| What to produce |
What number of lines in the data below contain the string "polarisation"? Answer with that number alone.

──────── Recorded data ────────

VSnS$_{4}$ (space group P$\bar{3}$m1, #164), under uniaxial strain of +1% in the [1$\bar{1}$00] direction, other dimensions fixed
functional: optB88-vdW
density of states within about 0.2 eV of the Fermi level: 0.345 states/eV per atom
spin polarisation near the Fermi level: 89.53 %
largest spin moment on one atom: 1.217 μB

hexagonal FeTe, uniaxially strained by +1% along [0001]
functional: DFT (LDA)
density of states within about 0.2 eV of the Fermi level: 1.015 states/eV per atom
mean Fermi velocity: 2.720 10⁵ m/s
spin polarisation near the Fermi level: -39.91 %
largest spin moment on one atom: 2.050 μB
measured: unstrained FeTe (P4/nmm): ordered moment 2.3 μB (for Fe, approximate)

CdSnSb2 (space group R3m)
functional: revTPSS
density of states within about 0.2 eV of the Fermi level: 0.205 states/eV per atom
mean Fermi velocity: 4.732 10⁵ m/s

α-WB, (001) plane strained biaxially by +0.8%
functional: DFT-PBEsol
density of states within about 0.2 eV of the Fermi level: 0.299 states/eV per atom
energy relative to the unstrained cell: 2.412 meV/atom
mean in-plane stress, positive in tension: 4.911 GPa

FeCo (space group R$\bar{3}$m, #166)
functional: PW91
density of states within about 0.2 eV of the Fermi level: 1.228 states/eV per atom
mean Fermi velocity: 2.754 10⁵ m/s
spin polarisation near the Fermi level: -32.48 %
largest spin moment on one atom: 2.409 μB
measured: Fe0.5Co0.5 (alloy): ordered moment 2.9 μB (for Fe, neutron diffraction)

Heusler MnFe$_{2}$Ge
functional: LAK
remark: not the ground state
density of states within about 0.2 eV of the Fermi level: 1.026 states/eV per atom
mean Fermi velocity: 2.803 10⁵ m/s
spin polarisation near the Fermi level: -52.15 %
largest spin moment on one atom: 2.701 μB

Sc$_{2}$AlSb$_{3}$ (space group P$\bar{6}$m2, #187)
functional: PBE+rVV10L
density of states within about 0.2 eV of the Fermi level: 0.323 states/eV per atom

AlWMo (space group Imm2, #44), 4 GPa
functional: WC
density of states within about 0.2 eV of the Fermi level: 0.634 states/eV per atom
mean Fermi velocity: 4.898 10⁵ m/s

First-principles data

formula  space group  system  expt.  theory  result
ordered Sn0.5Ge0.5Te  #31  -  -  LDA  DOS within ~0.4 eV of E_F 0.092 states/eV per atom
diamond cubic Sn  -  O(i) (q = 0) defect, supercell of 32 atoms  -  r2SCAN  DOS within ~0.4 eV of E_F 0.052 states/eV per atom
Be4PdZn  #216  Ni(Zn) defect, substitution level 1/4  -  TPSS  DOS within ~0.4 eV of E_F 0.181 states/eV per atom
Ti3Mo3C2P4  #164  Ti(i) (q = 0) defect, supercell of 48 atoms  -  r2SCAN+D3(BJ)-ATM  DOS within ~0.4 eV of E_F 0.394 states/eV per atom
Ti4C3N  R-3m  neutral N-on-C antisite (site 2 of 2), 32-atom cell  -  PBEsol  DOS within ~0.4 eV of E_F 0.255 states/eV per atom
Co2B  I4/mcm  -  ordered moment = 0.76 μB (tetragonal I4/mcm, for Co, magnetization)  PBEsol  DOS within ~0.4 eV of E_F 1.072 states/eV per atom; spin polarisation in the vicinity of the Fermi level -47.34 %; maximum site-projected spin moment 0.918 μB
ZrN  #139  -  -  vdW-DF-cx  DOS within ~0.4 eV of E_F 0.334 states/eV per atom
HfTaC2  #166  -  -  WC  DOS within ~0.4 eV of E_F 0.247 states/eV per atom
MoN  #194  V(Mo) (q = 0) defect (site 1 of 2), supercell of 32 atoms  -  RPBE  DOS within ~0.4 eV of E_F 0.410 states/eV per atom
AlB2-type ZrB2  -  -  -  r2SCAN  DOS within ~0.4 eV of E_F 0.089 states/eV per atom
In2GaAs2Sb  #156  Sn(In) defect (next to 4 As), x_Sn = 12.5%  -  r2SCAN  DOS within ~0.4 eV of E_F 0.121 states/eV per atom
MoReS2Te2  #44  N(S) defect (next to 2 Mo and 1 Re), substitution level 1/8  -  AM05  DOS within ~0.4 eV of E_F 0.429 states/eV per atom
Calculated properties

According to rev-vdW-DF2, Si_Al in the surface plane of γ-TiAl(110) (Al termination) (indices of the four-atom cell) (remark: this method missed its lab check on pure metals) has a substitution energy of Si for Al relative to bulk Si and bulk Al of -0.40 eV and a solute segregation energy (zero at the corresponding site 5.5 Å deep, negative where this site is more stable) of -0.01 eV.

────────
──────── Recorded data ────────

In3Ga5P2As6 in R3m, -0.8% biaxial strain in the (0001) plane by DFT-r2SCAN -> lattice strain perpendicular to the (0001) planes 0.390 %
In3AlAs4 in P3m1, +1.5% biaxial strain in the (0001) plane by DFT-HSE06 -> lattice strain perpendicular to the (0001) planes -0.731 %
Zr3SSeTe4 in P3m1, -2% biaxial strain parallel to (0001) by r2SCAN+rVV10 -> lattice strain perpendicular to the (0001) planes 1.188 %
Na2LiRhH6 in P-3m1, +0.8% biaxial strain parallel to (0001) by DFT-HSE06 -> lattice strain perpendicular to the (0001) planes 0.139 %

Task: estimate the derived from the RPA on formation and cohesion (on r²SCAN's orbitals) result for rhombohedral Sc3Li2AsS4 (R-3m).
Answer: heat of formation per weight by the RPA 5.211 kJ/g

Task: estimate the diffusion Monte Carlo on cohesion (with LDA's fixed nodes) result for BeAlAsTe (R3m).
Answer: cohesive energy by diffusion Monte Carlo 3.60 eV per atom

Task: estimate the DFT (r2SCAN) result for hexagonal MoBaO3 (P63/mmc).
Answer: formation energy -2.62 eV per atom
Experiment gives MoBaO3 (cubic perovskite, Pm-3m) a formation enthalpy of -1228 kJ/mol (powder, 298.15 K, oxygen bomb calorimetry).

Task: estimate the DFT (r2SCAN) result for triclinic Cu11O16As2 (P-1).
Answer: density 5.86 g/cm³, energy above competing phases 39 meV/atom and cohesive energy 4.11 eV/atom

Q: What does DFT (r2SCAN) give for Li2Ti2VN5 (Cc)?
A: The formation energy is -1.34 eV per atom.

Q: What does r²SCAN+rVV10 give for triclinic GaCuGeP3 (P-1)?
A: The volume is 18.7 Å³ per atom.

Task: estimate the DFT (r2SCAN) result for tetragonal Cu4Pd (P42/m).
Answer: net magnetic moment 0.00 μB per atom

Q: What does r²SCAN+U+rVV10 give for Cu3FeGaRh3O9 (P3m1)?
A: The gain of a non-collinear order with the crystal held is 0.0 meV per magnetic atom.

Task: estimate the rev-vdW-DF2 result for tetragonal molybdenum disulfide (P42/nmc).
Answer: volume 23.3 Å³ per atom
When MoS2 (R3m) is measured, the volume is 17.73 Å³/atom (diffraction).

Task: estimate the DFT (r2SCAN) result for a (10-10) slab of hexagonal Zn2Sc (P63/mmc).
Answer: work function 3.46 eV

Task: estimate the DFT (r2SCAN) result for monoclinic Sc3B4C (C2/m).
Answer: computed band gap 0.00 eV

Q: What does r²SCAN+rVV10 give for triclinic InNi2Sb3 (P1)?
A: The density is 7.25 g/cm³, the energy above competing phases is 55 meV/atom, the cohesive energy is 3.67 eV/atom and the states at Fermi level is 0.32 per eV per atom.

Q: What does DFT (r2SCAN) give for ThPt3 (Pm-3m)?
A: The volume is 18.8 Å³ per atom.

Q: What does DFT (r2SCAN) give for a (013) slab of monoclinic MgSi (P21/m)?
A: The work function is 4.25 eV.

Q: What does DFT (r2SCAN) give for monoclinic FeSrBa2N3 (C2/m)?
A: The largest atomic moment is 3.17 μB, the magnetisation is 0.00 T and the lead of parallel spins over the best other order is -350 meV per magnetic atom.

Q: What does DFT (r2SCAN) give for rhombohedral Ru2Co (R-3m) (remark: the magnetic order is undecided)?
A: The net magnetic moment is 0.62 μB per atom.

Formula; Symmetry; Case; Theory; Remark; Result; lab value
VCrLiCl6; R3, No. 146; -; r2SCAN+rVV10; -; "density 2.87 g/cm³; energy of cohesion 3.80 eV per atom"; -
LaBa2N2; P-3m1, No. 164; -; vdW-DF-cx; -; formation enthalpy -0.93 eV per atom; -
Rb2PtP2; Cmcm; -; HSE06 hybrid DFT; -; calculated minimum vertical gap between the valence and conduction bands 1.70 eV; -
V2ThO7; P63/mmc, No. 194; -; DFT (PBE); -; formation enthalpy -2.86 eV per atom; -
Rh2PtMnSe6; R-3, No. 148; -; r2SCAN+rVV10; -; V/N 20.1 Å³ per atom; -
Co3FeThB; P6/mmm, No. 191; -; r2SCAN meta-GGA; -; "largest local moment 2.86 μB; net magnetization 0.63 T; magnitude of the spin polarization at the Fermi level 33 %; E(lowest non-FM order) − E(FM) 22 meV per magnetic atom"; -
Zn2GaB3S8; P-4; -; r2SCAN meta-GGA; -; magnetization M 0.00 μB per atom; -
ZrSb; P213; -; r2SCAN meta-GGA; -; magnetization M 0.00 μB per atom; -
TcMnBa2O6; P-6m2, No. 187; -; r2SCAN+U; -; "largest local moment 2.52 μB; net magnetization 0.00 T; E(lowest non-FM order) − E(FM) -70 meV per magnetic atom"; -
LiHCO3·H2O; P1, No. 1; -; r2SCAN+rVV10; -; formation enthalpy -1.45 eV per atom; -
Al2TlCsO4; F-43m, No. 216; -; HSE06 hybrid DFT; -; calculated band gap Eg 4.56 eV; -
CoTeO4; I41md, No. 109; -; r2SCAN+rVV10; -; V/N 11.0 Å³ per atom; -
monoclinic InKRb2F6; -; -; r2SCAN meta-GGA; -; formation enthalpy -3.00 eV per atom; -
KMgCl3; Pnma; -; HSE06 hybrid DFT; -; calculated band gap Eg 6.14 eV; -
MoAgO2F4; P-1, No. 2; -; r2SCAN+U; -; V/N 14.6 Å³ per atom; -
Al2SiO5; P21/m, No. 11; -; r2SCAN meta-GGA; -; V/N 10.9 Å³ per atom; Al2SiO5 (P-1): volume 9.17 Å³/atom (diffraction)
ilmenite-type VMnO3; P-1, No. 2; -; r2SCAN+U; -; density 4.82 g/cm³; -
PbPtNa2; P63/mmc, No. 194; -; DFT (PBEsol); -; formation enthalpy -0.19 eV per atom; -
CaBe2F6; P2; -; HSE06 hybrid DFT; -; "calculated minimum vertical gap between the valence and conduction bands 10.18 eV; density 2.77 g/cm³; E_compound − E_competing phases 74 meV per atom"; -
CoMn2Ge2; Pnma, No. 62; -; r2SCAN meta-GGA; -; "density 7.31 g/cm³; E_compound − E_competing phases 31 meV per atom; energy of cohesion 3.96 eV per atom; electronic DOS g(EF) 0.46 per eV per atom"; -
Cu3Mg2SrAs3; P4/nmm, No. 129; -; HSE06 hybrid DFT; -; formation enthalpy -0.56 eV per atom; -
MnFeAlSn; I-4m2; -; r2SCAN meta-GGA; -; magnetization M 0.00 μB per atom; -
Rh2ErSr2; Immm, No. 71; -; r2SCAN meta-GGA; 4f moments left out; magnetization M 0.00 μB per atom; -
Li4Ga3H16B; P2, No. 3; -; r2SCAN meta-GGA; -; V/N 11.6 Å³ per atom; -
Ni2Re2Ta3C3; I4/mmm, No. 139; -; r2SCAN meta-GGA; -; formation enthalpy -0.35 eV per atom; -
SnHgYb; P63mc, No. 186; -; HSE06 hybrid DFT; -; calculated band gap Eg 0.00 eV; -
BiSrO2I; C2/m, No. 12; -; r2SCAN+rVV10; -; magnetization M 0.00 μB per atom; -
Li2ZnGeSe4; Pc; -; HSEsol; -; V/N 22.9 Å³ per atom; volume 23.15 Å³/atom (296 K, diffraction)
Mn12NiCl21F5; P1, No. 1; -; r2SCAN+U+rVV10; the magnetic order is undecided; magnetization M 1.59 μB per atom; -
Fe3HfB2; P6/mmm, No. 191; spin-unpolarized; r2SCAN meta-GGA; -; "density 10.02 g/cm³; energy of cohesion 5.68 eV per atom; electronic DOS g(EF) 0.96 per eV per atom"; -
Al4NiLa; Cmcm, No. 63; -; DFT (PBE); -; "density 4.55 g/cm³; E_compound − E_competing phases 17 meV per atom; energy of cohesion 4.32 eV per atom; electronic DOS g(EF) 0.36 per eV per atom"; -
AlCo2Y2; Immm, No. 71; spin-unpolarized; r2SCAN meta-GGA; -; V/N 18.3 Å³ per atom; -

────────

| The answer |
5